Lets say a simple situation where user searches for a keyword and this is present in a log file which i want to render it back to the user.
We plan to use ElasticSearch for handling this. The idea that i have in mind is to use elastic search as a mechanism to store the indexed log files.
Having this concept in mind, i went through https://www.elastic.co/guide/en/elasticsearch/reference/current/index.html
Couple of questions i have,
1) I understand the input provided to elastic search is a JSON doc. It is going to scan this JSON provided and create/update indexes. So i need a mechanism to convert my input log files to JSON??
2) Elastic search would scan this input document and create/update inverted indexes. These inverted indexes actually point to the exact document. So does that mean, ES would store these documents somewhere?? Would it store them as JSON docs? Is it purely in memory or on file sytem/database?
3) No when user searches for a keyword , ES returns back the document which contains the searched keyword. Now do i need to have the ability to convert back this JSON doc to the original log document that user expects??
Clearly im missing something.. Sorry for asking questions this silly , but im trying to improve my skills and its WIP.

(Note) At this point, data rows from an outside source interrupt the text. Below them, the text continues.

Si 6.447 4.562 11.012
Si -0.05 5.81 11.012
Si 3.546 7.057 11.012
Si 7.142 8.304 11.012
Si 0.645 9.552 11.012
Si 7.898 0.39 12.567
Si 1.455 1.669 12.568
Si 5.013 2.9 12.579
Si 8.615 4.192 12.568
Si 2.122 5.412 12.581
Si 5.681 6.648 12.574
Si -0.793 7.893 12.579
Si 2.813 9.115 12.574
Co 5.726 0.793 13.342
Co 9.365 2.095 13.254
Co 2.862 3.353 13.332
Co 6.443 4.597 13.32
Co -0.022 5.833 13.333
Co 7.114 8.279 13.342
Co 0.674 9.559 13.32
Co 3.541 7.059 13.351
Si 10.084 0.002 13.92
Si 7.191 2.489 13.922
Si 3.578 1.27 14.087
Si 0.69 3.74 14.065
Si 4.3 4.997 14.119
Si 7.909 6.224 14.089
Si 1.392 7.496 14.119
Si 4.965 8.709 14.131
Si 9.349 2.07 15.481
Si 5.707 0.772 15.598
Si 2.852 3.348 15.578
Si 6.493 4.537 15.568
Si -0.018 5.817 15.578
Si 3.551 7.066 15.607
Si 7.101 8.254 15.598
Si 0.612 9.594 15.568
Co 7.172 2.418 16.155
Co 8.508 9.951 16.152
Co 3.489 1.392 16.485
Co 0.693 3.74 16.454
Co 8.047 6.152 16.488
Co 4.293 5.009 16.571
Co 1.405 7.489 16.571
Co 4.895 8.626 16.613
Si 2.108 5.386 16.819
Si 7.942 0.434 16.922
Si 5.12 2.911 16.945
Si -0.793 7.998 16.948
Si 1.215 1.61 17.003
Si 8.602 3.936 17.003
Si 5.957 6.508 16.978
Si 2.639 9.357 16.979
W 2.576 3.543 18.704
W 0.218 5.571 18.704
W 9.839 0.215 18.899
W 7.45 2.271 18.906
W -0.031 2.894 18.978
W 2.814 6.2 19.044
W 2.374 0.844 19.086
W 4.89 1.562 19.086
W 5.131 4.3 19.098
W 7.673 4.963 19.088
W 8.01 7.559 19.09
W 0.586 8.209 19.098
W 5.719 9.577 19.144
W 5.346 6.965 19.222
W 3.191 8.821 19.221
W 1.408 4.565 21.15
W 1.149 1.901 21.21
W 8.905 3.912 21.213
W 8.641 1.242 21.275
W 3.74 2.574 21.256
W 6.321 3.232 21.316
W 3.991 5.231 21.343
W -0.911 6.572 21.256
W 1.676 7.22 21.34
W -0.648 9.225 21.316
W 6.059 0.572 21.383
W 6.571 5.905 21.383
W 6.856 8.567 21.383
W 1.958 9.872 21.382
W 4.268 7.893 21.483
W -0.03 2.895 23.482
W 2.553 3.568 23.476
W 0.251 5.55 23.476
W 9.801 0.25 23.576
W 2.296 0.903 23.556
W 4.888 1.58 23.598
W 7.487 2.237 23.576
W 5.156 4.238 23.619
W 7.744 4.898 23.557
W 8.026 7.559 23.597
W 0.523 8.222 23.618
W 2.84 6.229 23.682
W 5.705 9.563 23.694
W 5.427 6.894 23.764
W 3.107 8.889 23.762
W 1.128 1.902 25.717
W 3.641 2.627 25.707
W 8.907 3.893 25.714
W 1.351 4.501 25.748
W -0.845 6.486 25.708
W 6.03 0.635 25.899
W 6.288 3.258 25.872
W 6.922 8.549 25.897
W -0.617 9.196 25.874
W 8.655 1.261 25.991
W 3.949 5.264 25.975
W 6.601 5.887 25.97
W 1.716 7.179 25.97
W 1.935 9.898 25.966
W 4.295 7.926 26.282
Si 4.666 2.202 27.858
Si 8.676 7.441 27.86
Si 5.952 9.85 27.916
Si 0.782 1 27.958
Si 8.064 3.416 27.955
Si 1.679 4.886 28.083
Si 5.168 6.053 28.097
Si 2.308 8.509 28.094
Co 2.353 2.738 28.293
Co -0.548 5.231 28.291
Co 5.251 0.151 28.469
Co 5.938 3.991 28.481
Co 3.061 6.493 28.53
Co 6.559 7.708 28.471
Co 0.157 8.967 28.49
Co 8.823 1.456 28.764
Si 3.068 0.687 29.281
Si 0.185 3.149 29.284
Si 3.789 4.338 29.326
Si 7.412 5.629 29.279
Si 0.821 6.891 29.326
Si 6.651 1.873 29.367
Si 4.483 8.146 29.379
Si 8.049 9.351 29.371
Si 5.232 0.21 30.845
Si 2.333 2.724 30.779
Si 5.939 3.961 30.842
Si -0.555 5.208 30.778
Si 6.62 7.697 30.846
Si 0.13 8.958 30.846
Si 3.034 6.459 30.859
Si 8.835 1.466 30.982
Co 3.072 0.66 31.545
Co 7.389 5.625 31.544
Co 6.644 1.885 31.604
Co 0.198 3.16 31.559
Co 3.767 4.368 31.575
Co 0.86 6.868 31.575
Co 4.461 8.115 31.614
Co 8.068 9.34 31.607
Si 0.92 1.064 32.325
Si 4.489 2.307 32.328
Si 8.114 3.556 32.324
Si 1.618 4.806 32.323
Si 5.221 6.027 32.316
Si 8.809 7.27 32.328
Si 2.287 8.552 32.317
Si 5.894 9.778 32.337
Si 3.078 0.645 33.888
Si 6.674 1.892 33.888
Si 0.177 3.14 33.888
Si 3.773 4.387 33.888
Si 7.369 5.634 33.888
Si 0.872 6.882 33.888
Si 4.468 8.129 33.888
Si 8.064 9.377 33.888
Co 0.915 1.064 34.626
Co 4.511 2.312 34.626
Co 8.107 3.559 34.626
Co 1.61 4.806 34.626
Co 5.206 6.054 34.626
Co 8.802 7.301 34.626
Co 2.305 8.549 34.626
Co 5.901 9.796 34.626
Si 5.25 0.236 35.363
Si 8.846 1.484 35.363
Si 2.349 2.731 35.363
Si 5.945 3.979 35.363
Si -0.552 5.226 35.363
Si 3.044 6.473 35.363
Si 6.64 7.721 35.363
Si 0.143 8.968 35.363
Si 0.917 1.066 36.926
Si 4.513 2.314 36.926
Si 8.109 3.561 36.926
Si 1.612 4.808 36.926
Si 5.208 6.056 36.926
Si 8.804 7.303 36.926
Si 2.307 8.55 36.926
Si 5.903 9.798 36.926
Co 5.251 0.238 37.663
Co 8.847 1.486 37.663
Co 2.35 2.733 37.663
Co 5.946 3.98 37.663
Co -0.551 5.228 37.663
Co 3.045 6.475 37.663
Co 6.641 7.722 37.663
Co 0.144 8.97 37.663
Si 3.089 0.658 38.4
Si 6.685 1.905 38.4
Si 0.188 3.152 38.4
Si 3.784 4.4 38.4
Si 7.38 5.647 38.4
Si 0.883 6.894 38.4
Si 4.479 8.142 38.4
Si 8.075 9.389 38.4

The stack (Co65Si130W60), relaxed in r2SCAN under constraints:
255
Lattice="10.093 0 0 -1.5109 9.9788 0 0 0 46" pbc="T T F"
Si 5.741 0.808 6.5
Si 9.337 2.055 6.5
Si 2.84 3.302 6.5
Si 6.436 4.55 6.5
Si -0.061 5.797 6.5
Si 3.535 7.044 6.5
Si 7.131 8.292 6.5
Si 0.634 9.539 6.5
Co 3.578 1.227 7.237
Co 7.175 2.474 7.237
Co 0.677 3.722 7.237
Co 4.274 4.969 7.237
Co 7.87 6.216 7.237
Co 1.373 7.464 7.237
Co 4.969 8.711 7.237
Co 8.565 9.958 7.237
Si 7.913 0.399 7.974
Si 1.416 1.646 7.974
Si 5.012 2.894 7.974
Si 8.608 4.141 7.974
Si 2.111 5.388 7.974
Si 5.707 6.636 7.974
Si -0.79 7.883 7.974
Si 2.806 9.13 7.974
Si 3.58 1.229 9.538
Si 7.176 2.476 9.538
Si 0.679 3.723 9.538
Si 4.275 4.971 9.538
Si 7.871 6.218 9.538
Si 1.374 7.466 9.538
Si 4.97 8.713 9.538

Also , i understand that there is ELK stack out there. For some reasons we just want to use ES and not the LogStash and Kibana part of the stack..
Thanks
Logs needs to be parsed to JSON before they can be inserted into Elasticsearch
All documents are stored on the filesystem and some data is kept in memory but all data is persistent.

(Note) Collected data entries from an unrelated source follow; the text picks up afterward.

Relaxed structures: Hf2Ir2Co2GaAl

Biaxial strain was applied to Hf2Ir2Co2GaAl in the (001) plane. Positive strain is tensile. The atoms and the rest of the lattice relaxed, so that the only stress is the imposed one.

Hf2Ir2Co2GaAl (P-4m2), -0.8% biaxial strain in the (001) plane, spin-polarized, relaxed in PBEsol (VASP):
{"group": "P-4m2", "cell": {"a": 4.304, "c": 6.213}, "sites": [["Al", "1d", 0, 0, 0.5], ["Co", "2g", 0, 0.5, 0.2506], ["Ga", "1b", 0.5, 0.5, 0], ["Hf", "1a", 0, 0, 0], ["Hf", "1c", 0.5, 0.5, 0.5], ["Ir", "2g", 0, 0.5, 0.747]]}

Hf2Ir2Co2GaAl (P-4m2), -1.6% biaxial strain in the (001) plane, spin-polarized, relaxed in PBEsol (VASP):
{"group": "P-4m2", "cell": {"a": 4.27, "c": 6.292}, "sites": [["Al", "1d", 0, 0, 0.5], ["Co", "2g", 0, 0.5, 0.2508], ["Ga", "1b", 0.5, 0.5, 0], ["Hf", "1a", 0, 0, 0], ["Hf", "1c", 0.5, 0.5, 0.5], ["Ir", "2g", 0, 0.5, 0.7469]]}

Hf2Ir2Co2GaAl (P-4m2), -2.4% biaxial strain in the (001) plane, spin-polarized, relaxed in PBEsol (VASP):
{"group": "P-4m2", "cell": {"a": 4.235, "c": 6.456}, "sites": [["Al", "1d", 0, 0, 0.5], ["Co", "2g", 0, 0.5, 0.2508], ["Ga", "1b", 0.5, 0.5, 0], ["Hf", "1a", 0, 0, 0], ["Hf", "1c", 0.5, 0.5, 0.5], ["Ir", "2g", 0, 0.5, 0.7471]]}

Hf2Ir2Co2GaAl (P-4m2), -2.4% biaxial strain in the (001) plane, other dimensions held, spin-polarized, relaxed in PBEsol (VASP):
{"group": "P-4m2", "cell": {"a": 4.235, "c": 6.148}, "sites": [["Al", "1d", 0, 0, 0.5], ["Co", "2g", 0, 0.5, 0.2506], ["Ga", "1b", 0.5, 0.5, 0], ["Hf", "1a", 0, 0, 0], ["Hf", "1c", 0.5, 0.5, 0.5], ["Ir", "2g", 0, 0.5, 0.7471]]}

When you search Elasticsearch you get back matching JSON documents. If you want to display the original error message, you can store that original message in one of the JSON fields and display just that.
So if you just want to store log messages and not break them into fields or anything, you can simply take each row and send it to Elasticsearch like so:
{ "message": "This is my log message" }
To parse logs, break them into fields and add some logic, you will need to use some sort of app, like Logstash for example.